Given the somewhat eccentric family situation - both in psychological terms, and in its physical setting in a very grand old-fashioned house - and the wealth of back story, and Phil's voiceover narrative and the occasional filmic tricks to register his heightened emotions using slow motion sequences and unexpected colour filters, the film succeeds an an interesting and at times very poignant coming of age story. Everyone is completely matter of fact about Phil's sexuality, so that on that front his only real problem, and the hard lesson he has to learn, is the nature of commitment and the often frustrating enigma of another person.

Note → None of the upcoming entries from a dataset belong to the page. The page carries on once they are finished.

Tetragonal TiCoPdCu from first principles

TiCoPdCu was built from TiCoNiCu (P4mm; itself made from TiCu by substitution) by replacing Ni by Pd.

Structure relaxed by PBE in the program VASP. Also run on that structure: r2SCAN (VASP). Relaxed separately: the machine-learned potential PET-OMat-S.

Computing times, on virtual CPUs of a shared server
Method | k-points | One run
PBE (VASP) | 12×12×7 | 3.4 min on 1 CPU
r2SCAN (VASP) | 12×12×7 | 5.2 min on 2 CPUs
PET-OMat-S | n/a | under 1 s on 1 CPU
One run is the wall time to compute the 4-atom cell from scratch, at fixed geometry with those k-points, plus any analysis of its bands, orbitals and charges, which differs between methods.

The plasma energy is the unscreened one, from the bands' slopes on the Fermi surface, which was sampled on a fine grid of its own, and not on the k-mesh. It is not the plasmon's energy, which is shifted by transitions between bands. Among metals that have been measured, Drude fits to optical data mostly come within 10% of such values for simple and noble metals. They are up to about 40% lower for transition metals and their compounds, and lower still for strongly correlated ones. The mean over directions is a root mean square. Bulk TiCoPdCu was computed with parallel spins. At its relaxed geometry under PBE, the lower of two antiparallel starts ends within 15 meV per magnetic atom, so the true order is left open.

Formation energy (eV/atom): PBE gives −0.319, PET-OMat-S gives −0.324
Spin moment per atom (μB): PBE gives 0.04, r2SCAN gives 0.15
Volume per atom (Å³): PBE gives 13.36, PET-OMat-S gives 13.36
Drude plasma energy (mean over directions), in eV: PBE gives 2.86

It has no band gap in PBE.

At 0 K, PET-OMat-S finds almost no stiffness against one strain.

The crystal is tetragonal (P4mm). Its primitive cell in extended XYZ format, in Å:
4
Lattice="3.0758 0 0 0 3.0758 0 0 0 5.6488" pbc="T T T"
Ti 0 0 2.264
Co 1.538 1.538 3.51
Pd 1.538 1.538 0.676
Cu 0 0 4.848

However, the residual family problems also prove very demanding and contribute to the crisis in his young life

The two leads are very personable and very well able to carry the attention given to them (in particular Louis Hofmann whose viewpoint we almost always share), and Sabine Timoteo is excellent in the difficult role of Glass, a vexatious mother for teenagers who do not always relish her refusal to conform.

Tuesday, 21 March 2017

Hjartasteinn (Heartstone)

seen at the London Flare Festival on 20 March 2017

Gudmudur Arnar Gudmundsson directs Baldur Einarson as Þór (Thor), Blær Hinriksson as Kristján (Christian), Diljá Valsdóttir as Beta and Katla Njálsdóttir as Hanna in this Icelandic/Danish co-production set in rural Iceland during the long summer days.

Thor and Christian are close friends just emerging into adolescence in a small community which is at one level very safe, but at another very constricting and self-righteous. Thor's parents are separated (if not divorced) and we never see his father, who is Reykjavik; Thor lives with his mother and two older sisters, one of whom has artistic aspirations while the other is a spectacularly angry teenager. Christian is apparently an only child living with quarrelling parents - his father is obviously violent.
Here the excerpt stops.